◆ WHAT TO PRODUCE
According to the sermon on the Bible and the newspaper, what does the newspaper say it is time once again to update?

◆ DOCUMENT PASSAGE
============
Exodus 20:1-4, 7-9, 12-20

The great theologian Karl Barth
is said to have said
that a preacher should always preach
with the Bible in one hand
and the newspaper in the other.

This is good advice
not just for preachers,
but for all Christians.

We who love the Lord Jesus—
we who are in this world but not of it,
we who are citizens of this kingdom
and the next—
we must know both sides.

With empathy and honesty,
with clarity and concern,
we have to understand
the world in which we live.
We Christians do not get
to bury our heads in the sand,
nor do we get to keep them in the clouds.

On the other hand,
we can never, ever, ever forget
that we Christians are called
to interpret everything we see
through the great story of scripture,
through the convictions of our faith,
through the hope of our calling,
and through the lens of God’s love.

You and I are dual citizens.
And like two passports
to two very different kingdoms,
we hold the Bible in one hand,
and the newspaper in the other.

*    *    *

I say all of this because
this is another one of those weeks
in which the contrast
between our two kingdoms
has grown even more brutally stark.

What does the newspaper say?
The newspaper says it’s time once again
to update our statistics.
We now have a new record
for the worst mass shooting
in the history of our nation.
============
◆ DATASET CONTENT
[[1.671, 6.932, -15.346], [-4.425, 9.925, -15.316], [-10.376, 7.708, -15.118], [-4.177, 4.656, -15.057], [-6.228, 8.38, -14.504], [-0.171, 5.369, -14.45], [-6.059, 3.179, -14.262], [-12.091, 6.212, -14.074], [-0.68, 2.437, -13.828], [-6.841, 5.397, -13.835], [1.468, 3.747, -13.682], [-2.192, 6.697, -13.645], [-8.314, 7.332, -13.696], [-4.64, 6.673, -13.642], [-8.34, 9.74, -13.599], [-9.782, 5.335, -13.564], [-3.75, 2.208, -13.441], [-2.281, 4.24, -13.415], [2.36, 5.979, -13.108], [-3.948, 8.944, -12.953], [-4.625, 4.454, -12.452], [-10.315, 7.721, -12.434], [-6.266, 9.358, -12.341], [-1.664, 8.265, -11.922], [-1.978, 2.033, -11.831], [2.686, 4.064, -11.813], [-0.167, 5.705, -11.691], [-8.372, 5.722, -11.311], [-5.629, 6.776, -11.15], [-11.837, 5.92, -11.101], [-4.204, 4.57, -9.726], [-10.563, 8.601, -9.611], [-2.129, 3.068, -9.461], [-0.007, 4.488, -9.424], [-6.157, 2.961, -9.347], [-6.268, 8.813, -9.257], [-8.317, 4.34, -9.21], [-8.366, 10.227, -9.201], [-4.152, 5.838, -7.408], [-2.087, 1.538, -7.375], [-10.445, 7.416, -7.328], [-2.068, 7.344, -7.314], [0.039, 5.913, -7.306], [-0.002, 0.036, -7.254], [-8.374, 5.938, -7.237], [-6.237, 7.3, -7.215], [-6.262, 8.855, -5.218], [-6.262, 2.952, -5.218], [-10.436, 8.855, -5.218], [-2.087, 2.952, -5.218], [-8.349, 4.428, -5.218], [-4.174, 4.428, -5.218], [-8.349, 10.331, -5.218], [0.0, 4.428, -5.218], [-8.349, 5.904, -3.131], [-4.174, 5.904, -3.131], [-12.524, 5.904, -3.131], [0.0, 5.904, -3.131], [-6.262, 7.38, -3.131], [-2.087, 7.38, -3.131], [-10.436, 7.38, -3.131], [-2.087, 1.476, -3.131], [-6.262, 8.855, -1.044], [-6.262, 2.952, -1.044], [-10.436, 8.855, -1.044], [-2.087, 2.952, -1.044], [-8.349, 4.428, -1.044], [-4.174, 4.428, -1.044], [-8.349, 10.331, -1.044], [0.0, 4.428, -1.044], [-8.349, 5.904, 1.044], [-4.174, 5.904, 1.044], [-12.524, 5.904, 1.044], [0.0, 5.904, 1.044], [-6.262, 7.38, 1.044], [-2.087, 7.38, 1.044], [-10.436, 7.38, 1.044], [-2.087, 1.476, 1.044], [-6.262, 8.855, 3.131], [-6.262, 2.952, 3.131], [-10.436, 8.855, 3.131], [-2.087, 2.952, 3.131], [-8.349, 4.428, 3.131], [-4.174, 4.428, 3.131], [-8.349, 10.331, 3.131], [0.0, 4.428, 3.131], [-8.349, 5.904, 5.218], [-4.174, 5.904, 5.218], [-12.524, 5.904, 5.218], [0.0, 5.904, 5.218], [-6.262, 7.38, 5.218], [-2.087, 7.38, 5.218], [-10.436, 7.38, 5.218], [-2.087, 1.476, 5.218], [2.106, 3.057, 7.193], [-0.092, 4.313, 7.226], [-2.23, 2.924, 7.283], [-2.076, 8.827, 7.294], [-6.174, 8.867, 7.32], [-8.286, 10.347, 7.324], [-8.274, 4.468, 7.35], [-4.238, 4.471, 7.409], [-2.279, 1.244, 9.218], [-10.391, 7.482, 9.218], [-8.213, 6.158, 9.258], [-2.08, 7.196, 9.282], [0.016, 0.104, 9.332], [-0.114, 5.541, 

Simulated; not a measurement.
{"material": "amorphous SiO₂/largely crystalline HfO₂ with an oxide layer of 75% Al and 25% Ac", "family": "dipole layers between amorphous silica and largely crystalline hafnia", "design": {"dopant": "Ac", "codopant": "Al", "share": 75}, "added_cations_1e14_per_cm2": {"Ac": 1.81, "Al": 5.44}, "method": "Learned potentials made this structure. NEP89 quenched the two films, and PET-MAD relaxed them, and then, with every mass set to 25 u, melted the middle of the stack at 5000 K, held it at 3200 K for 4.5 ps, cooled it to 1400 K in 9 ps and then to 100 K, and relaxed it. r²SCAN at 500 eV (PAW, Γ point, dipole correction) then relaxed it for up to 12 steps, towards 0.12 eV/Å. Atoms tagged 0 stayed where the potentials put them, and those tagged 2 moved as one body. The undoped stacks' and crystalline oxides' values were calculated beforehand in the DFT code, with the same PAW files. A threshold shift is the vacuum step of a blank, which is the same stack with a layer of HfO₂, less this stack's.", "check_against_measurements": "This method missed its check: for six elements, differences between mean shifts were 0.32 V off, where 0.25 was allowed and predicting no change gives 0.44. That supports a large change's direction, and not its size. The other quantities are unchecked. No measured shift was compared for Ac. Measured with Al alone, in other stacks: +40 mV for each 10¹⁴/cm² (Suarez-Segovia et al., IEEE Electron Device Letters), and +0.12 V for 0.56 nm of its oxide (Zheng et al., IEEE Transactions on Electron Devices, 2022).", "limits": "There is no silicon channel, gate metal or fixed charge, and the layer was put at the interface by hand. The potentials have no explicit long-range electrostatics. PET-MAD's energies favour large dipoles more than r²SCAN's do, so it probably exaggerates differences between layers. The slab's free faces can set its gap. The melt's height is fixed by an assumed volume for each oxide, which the added thickness mostly repeats.", "note": "This is one small glass. Its step scatters from glass to glass by 0.6 to 1.2 V, depending on the layer, so only the mean of many is a prediction. A state's shares are as the DFT code divides it among the atoms, and another division would give other shares.", "zero_of_the_shifts": "The blank only adds HfO₂ to HfO₂, which should shift nothing, yet its vacuum step lies 0.26 ± 0.05 V from that of the stack with no layer, for an unknown cause. So the zero of these shifts is unsure by about that much, and those from the blank were mostly more negative than the measured ones. This layer's mean shift is negative from the blank and positive from the stack with no layer, so the calculation doesn't show which way it moves a threshold.", "threshold_shift_of_all_cells_V": {"mean": -0.082, "standard_error": 0.082, "cells": 128, "mean_from_the_stack_with_no_layer": 0.183}, "r2SCAN": {"vacuum_step_hafnia_less_silica_eV": 0.577, "slab_gap_eV": 3.273, "highest_filled_state_shares": {"O": 0.93, "Si": 0.0, "Hf": 0.06, "Al": 0.01, "Ac": 0.0}, "lowest_empty_state_shares": {"O": 0.59, "Si": 0.4, "Hf": 0.0, "Al": 0.01, "Ac": 0.0}, "threshold_shift_V": -2.097, "largest_force_left_eV_per_angstrom": 0.12, "dopants": {"Ac": {"effective_coordination_number": 6.96, "oxygen_bond_angstrom": 2.628, "share_of_its_oxygens_on_Si": 0.25, "share_of_its_oxygens_on_Hf": 0.83}, "Al": {"effective_coordination_number": 4.09, "oxygen_bond_angstrom": 1.778, "share_of_its_oxygens_on_Si": 0.5, "share_of_its_oxygens_on_Hf": 0.5}}, "Si_O_Si_bridges": 41, "oxygens_on_one_Si": 13, "O_O_bonds": 0}, "structure_from_the_learned_potentials": {"cell_angstrom": [10.5, 10.5, 29.0], "elements": "O Si O Si O O O Si O O Si Si O O Si Si O Si O Si O O O O O O Si O O Si Si O Si O O O O O O O O O Si O Si Si Si Si O O O O O O O O Si Si O O O O Si Si O O Si O O O O Si O O Hf O Hf O O O O O O O Hf Hf O Hf O O O O O O O O O O O Hf O Hf O O O Hf Hf O Hf O Hf O O O O Hf O O O O O Hf Hf Hf O Hf O Hf O O O O O Hf Hf O Hf Hf Hf O Hf O Hf O Al O O Ac Al O O Ac Al O Al Al O O O Al O O O O", "tags": "10011010111001110001011000111001110010000001100101111000100010110011111012112111111111122212211122222221211122212221212122211111222121122221112211111111111111111111", "positions_angstrom": [[5.87, 0.749, 11.967], [8.084, 5.656, 6.658], [2.458, 1.23, 7.854], [1.917, 10.208, 12.081], [4.191, 6.327, 10.008], [4.621, 7.228, 5.563], [2.3, 2.985, 9.934], [8.967, 0.831, 7.242], [3.794, 7.073, 12.507], [9.455, 9.502, 10.82], [2.668, 3.277, 11.484], [7.81, 8.662, 6.86], [7.625, 8.585, 8.493], [7.981, 7.03, 10.417], [3.134, 6.34, 11.266], [6.288, 8.892, 9.352], [8.011, 5.58, 8.287], [2.859, 3.557, 5.825], [8.404, 7.239, 6.331], [8.467, 6.316, 11.824], [5.014, 1.647, 7.301], [1.552, 10.298, 16.279], [6.355, 3.885, 14.396], [6.356, 9.006, 6.228], [0.539, 3.223, 8.023], [4.599, 8.04, 8.027], [5.627, 2.197, 11.334], [9.244, 5.143, 10.917], [7.405, 5.676, 12.86], [5.016, 5.669, 5.977], [3.93, 6.607, 8.453], [1.075, 0.454, 10.837], [1.232, 7.392, 9.277], [2.744, 4.868, 11.688], [9.648, 1.973, 6.294], [4.716, 5.544, 7.555], [2.254, 0.358, 13.633], [10.43, 6.488, 9.011], [6.643, 5.344, 5.893], [5.637, 10.237, 8.816], [2.336, 6.854, 8.211], [2.965, 3.714, 7.437], [6.07, 1.26, 8.448], [8.796, 3.523, 13.395], [4.178, 7.786, 13.891], [10.417, 3.417, 6.504], [4.815, 8.59, 6.497], [8.423, 10.24, 14.948], [9.85, 0.458, 8.537], [5.876, 8.617, 10.82], [7.876, 1.305, 14.899], [3.077, 2.409, 15.177], [1.81, 7.114, 10.755], [3.967, 4.629, 5.23], [7.546, 1.38, 7.801], [0.984, 8.976, 9.102], [9.754, 8.986, 12.365], [3.644, 0.997, 6.712], [3.87, 9.921, 6.282], [9.304, 4.615, 6.273], [4.135, 2.651, 11.73], [1.226, 3.705, 5.522], [8.956, 6.017, 9.534], [7.304, 4.008, 13.102], [8.76, 9.914, 6.455], [3.258, 1.998, 5.466], [0.073, 10.159, 9.791], [5.036, 9.091, 13.566], [5.853, 2.184, 9.718], [6.671, 3.324, 11.8], [0.86, 9.054, 12.552], [2.073, 2.758, 8.389], [6.579, 0.216, 17.664], [3.204, 9.112, 21.948], [8.587, 3.733, 18.166], [8.416, 7.521, 20.174], [1.451, 7.998, 22.233], [1.484, 7.542, 20.086], [4.902, 8.016, 20.088], [9.522, 10.356, 16.161], [0.171, 10.177, 18.488], [8.566, 3.944, 16.169], [2.975, 5.065, 18.361], [1.36, 2.242, 17.478], [3.307, 1.301, 19.585], [3.311, 6.721, 19.512], [1.454, 2.057, 20.118], [10.202, 0.085, 23.336], [8.451, 4.182, 23.762], [4.95, 4.182, 23.77], [6.743, 8.193, 18.108], [8.453, 1.376, 23.711], [1.454, 9.436, 23.76], [4.856, 4.442, 16.625], [3.958, 2.367, 17.942], [7.01, 5.292, 18.326], [10.201, 9.112, 21.947], [8.45, 9.434, 23.762], [4.951, 6.625, 23.713], [3.203, 5.332, 23.338], [10.199, 1.335, 21.752], [3.204, 0.081, 23.339], [1.448, 6.626, 23.705], [8.484, 2.597, 20.07], [1.448, 1.378, 23.709], [10.1, 1.237, 19.622], [10.161, 6.85, 19.412], [2.961, 9.978, 18.693], [6.702, 0.083, 23.338], [3.204, 3.862, 21.947], [8.45, 2.747, 22.236], [4.313, 10.158, 16.202], [6.698, 3.863, 21.949], [3.203, 1.335, 21.756], [4.952, 9.433, 23.766], [2.597, 3.537, 16.822], [6.696, 6.586, 21.756], [4.335, 7.352, 17.751], [6.699, 9.114, 21.946], [9.462, 1.94, 17.787], [10.201, 6.584, 21.752], [8.45, 7.998, 22.236], [6.7, 5.331, 23.34], [3.011, 6.654, 16.32], [4.96, 2.629, 20.156], [8.412, 9.392, 17.695], [4.974, 5.513, 19.952], [4.997, 9.396, 18.042], [1.454, 4.184, 23.762], [3.203, 6.585, 21.755], [4.955, 1.376, 23.715], [4.744, 6.723, 14.956], [8.453, 6.623, 23.706], [5.12, 4.062, 18.6], [6.565, 6.844, 19.627], [10.203, 3.86, 21.947], [4.952, 7.995, 22.237], [1.453, 2.746, 22.235], [10.202, 5.332, 23.335], [9.472, 7.738, 17.788], [6.754, 1.239, 19.53], [8.362, 10.48, 19.553], [4.951, 2.745, 22.239], [6.7, 1.337, 21.755], [1.567, 9.367, 17.802], [9.922, 5.004, 18.896], [1.777, 7.658, 17.495], [5.544, 1.864, 15.806], [5.022, 9.739, 11.945], [5.076, 0.137, 19.692], [1.989, 5.118, 15.768], [6.782, 5.861, 15.813], [0.276, 1.095, 16.66], [0.184, 2.043, 15.04], [9.04, 2.744, 14.91], [1.726, 2.053, 14.11], [3.336, 9.812, 11.491], [9.311, 7.439, 12.616], [2.834, 8.226, 14.782], [2.855, 9.985, 15.192], [1.623, 2.715, 12.534], [7.539, 9.088, 15.645], [8.996, 9.895, 13.459], [6.68, 2.765, 18.115]]}, "structure_after_r2SCAN": {"cell_angstrom": [10.5, 10.5, 29.0], "elements": "O Si O Si O O O Si O O Si Si O O Si Si O Si O Si O O O O O O Si O O Si Si O Si O O O O O O O O O Si O Si Si Si Si O O O O O O O O Si Si O O O O Si Si O O Si O O O O Si O O Hf O Hf O O O O O O O Hf Hf O Hf O O O O O O O O O O O Hf O Hf O O O Hf Hf O Hf O Hf O O O O Hf O O O O O Hf Hf Hf O Hf O Hf O O O O O Hf Hf O Hf Hf Hf O Hf O Hf O Al O O Ac Al O O Ac Al O Al Al O O O Al O O O O", "tags": "10011010111001110001011000111001110010000001100101111000100010110011111012112111111111122212211122222221211122212221212122211111222121122221112211111111111111111111", "positions_angstrom": [[5.946, 0.721, 11.829], [8.084, 5.656, 6.658], [2.458, 1.23, 7.854], [1.936, 10.184, 12.028], [4.228, 6.337, 9.995], [4.621, 7.228, 5.563], [2.305, 3.024, 9.922], [8.967, 0.831, 7.242], [3.851, 7.116, 12.494], [9.46, 9.47, 10.798], [2.702, 3.276, 11.479], [7.81, 8.662, 6.86], [7.625, 8.585, 8.493], [7.994, 7.01, 10.422], [3.199, 6.343, 11.277], [6.291, 8.893, 9.354], [8.011, 5.58, 8.287], [2.859, 3.557, 5.825], [8.404, 7.239, 6.331], [8.492, 6.26, 11.815], [5.014, 1.647, 7.301], [1.511, 10.313, 16.318], [6.379, 3.803, 14.379], [6.356, 9.006, 6.228], [0.539, 3.223, 8.023], [4.599, 8.04, 8.027], [5.634, 2.188, 11.286], [9.253, 5.099, 10.882], [7.416, 5.642, 12.836], [5.016, 5.669, 5.977], [3.93, 6.607, 8.453], [1.076, 0.461, 10.812], [1.239, 7.386, 9.289], [2.911, 4.85, 11.703], [9.648, 1.973, 6.294], [4.716, 5.544, 7.555], [2.188, 0.339, 13.56], [10.43, 6.488, 9.011], [6.643, 5.344, 5.893], [5.637, 10.237, 8.816], [2.336, 6.854, 8.211], [2.965, 3.714, 7.437], [6.07, 1.26, 8.448], [8.777, 3.466, 13.315], [4.218, 7.852, 13.886], [10.417, 3.417, 6.504], [4.815, 8.59, 6.497], [8.464, 10.121, 14.913], [9.85, 0.458, 8.537], [5.881, 8.588, 10.809], [7.887, 1.164, 14.804], [3.098, 2.22, 15.114], [1.837, 7.045, 10.744], [3.967, 4.629, 5.23], [7.546, 1.38, 7.801], [0.984, 8.976, 9.102], [9.817, 8.91, 12.323], [3.644, 0.997, 6.712], [3.87, 9.921, 6.282], [9.304, 4.615, 6.273], [4.115, 2.532, 11.694], [1.226, 3.705, 5.522], [8.963, 6.004, 9.533], [7.283, 3.979, 13.079], [8.76, 9.914, 6.455], [3.258, 1.998, 5.466], [0.069, 10.155, 9.791], [5.101, 9.129, 13.526], [5.836, 2.233, 9.667], [6.625, 3.353, 11.753], [0.928, 8.968, 12.423], [2.073, 2.758, 8.389], [6.531, -0.073, 17.638], [3.222, 8.84, 21.906], [8.643, 3.478, 18.177], [8.469, 7.339, 20.082], [1.47, 7.726, 22.191], [1.521, 7.234, 19.958], [4.921, 7.725, 20.023], [9.514, 10.249, 16.164], [-0.0, 9.638, 18.604], [8.575, 3.685, 16.183], [3.061, 4.657, 18.519], [1.267, 2.39, 17.21], [3.304, 1.055, 19.542], [3.346, 6.361, 19.555], [1.421, 1.681, 19.983], [10.22, -0.187, 23.294], [8.469, 3.91, 23.72], [4.968, 3.91, 23.727], [6.586, 7.86, 17.964], [8.472, 1.104, 23.669], [1.472, 9.164, 23.718], [4.948, 4.162, 16.642], [3.935, 2.101, 17.899], [7.062, 5.016, 18.347], [10.219, 8.84, 21.904], [8.469, 9.162, 23.72], [4.97, 6.353, 23.67], [3.221, 5.06, 23.296], [10.217, 1.063, 21.709], [3.222, -0.191, 23.296], [1.467, 6.354, 23.663], [8.499, 2.302, 20.044], [1.466, 1.106, 23.666], [10.036, 0.833, 19.636], [10.171, 6.728, 19.149], [2.868, 9.77, 18.64], [6.72, -0.189, 23.296], [3.222, 3.59, 21.905], [8.468, 2.475, 22.194], [4.251, 9.986, 16.206], [6.716, 3.591, 21.906], [3.222, 1.063, 21.714], [4.97, 9.161, 23.723], [2.723, 3.485, 16.768], [6.715, 6.314, 21.714], [3.978, 7.192, 17.723], [6.718, 8.842, 21.904], [9.556, 1.655, 17.842], [10.22, 6.312, 21.71], [8.469, 7.726, 22.194], [6.718, 5.059, 23.298], [2.8, 6.792, 16.14], [4.98, 2.35, 20.125], [8.333, 9.136, 17.604], [5.077, 5.256, 19.951], [4.905, 9.145, 18.025], [1.473, 3.912, 23.72], [3.221, 6.314, 21.712], [4.973, 1.104, 23.672], [4.716, 6.804, 14.995], [8.471, 6.351, 23.664], [5.161, 3.789, 18.621], [6.63, 6.599, 19.591], [10.221, 3.588, 21.905], [4.97, 7.723, 22.195], [1.472, 2.474, 22.192], [10.221, 5.06, 23.293], [9.17, 7.356, 17.539], [6.716, 0.962, 19.505], [8.266, 10.179, 19.52], [4.969, 2.473, 22.196], [6.718, 1.065, 21.712], [1.453, 9.23, 17.75], [9.918, 4.848, 18.85], [1.373, 7.578, 17.223], [5.604, 1.7, 15.849], [5.048, 9.745, 11.906], [5.031, -0.145, 19.666], [2.117, 5.074, 15.71], [6.784, 5.779, 15.92], [0.25, 1.12, 16.532], [0.12, 1.929, 14.88], [8.98, 2.631, 14.802], [1.707, 2.037, 14.054], [3.368, 9.834, 11.435], [9.397, 7.359, 12.562], [2.794, 8.33, 14.627], [2.806, 10.072, 15.186], [1.618, 2.778, 12.514], [7.564, 8.946, 15.541], [9.107, 9.803, 13.446], [6.731, 2.487, 18.109]]}, "run_times": ["melt and quench of 2 cells with the learned potential PET-MAD, 64 runs (164 atoms): 2,962 to 7,570 s each on 4 vCPUs (AMD EPYC).", "r²SCAN relaxation, 128 runs (164 atoms): 256 to 1,338 s each on 16 vCPUs (AMD EPYC, Intel Xeon).", "HSE06 single point, 4 runs (164 atoms): 573 to 1,251 s each on 16 vCPUs (AMD EPYC, Intel Xeon)."]}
============
◆ ANSWER FOR THIS EXERCISE
Our statistics.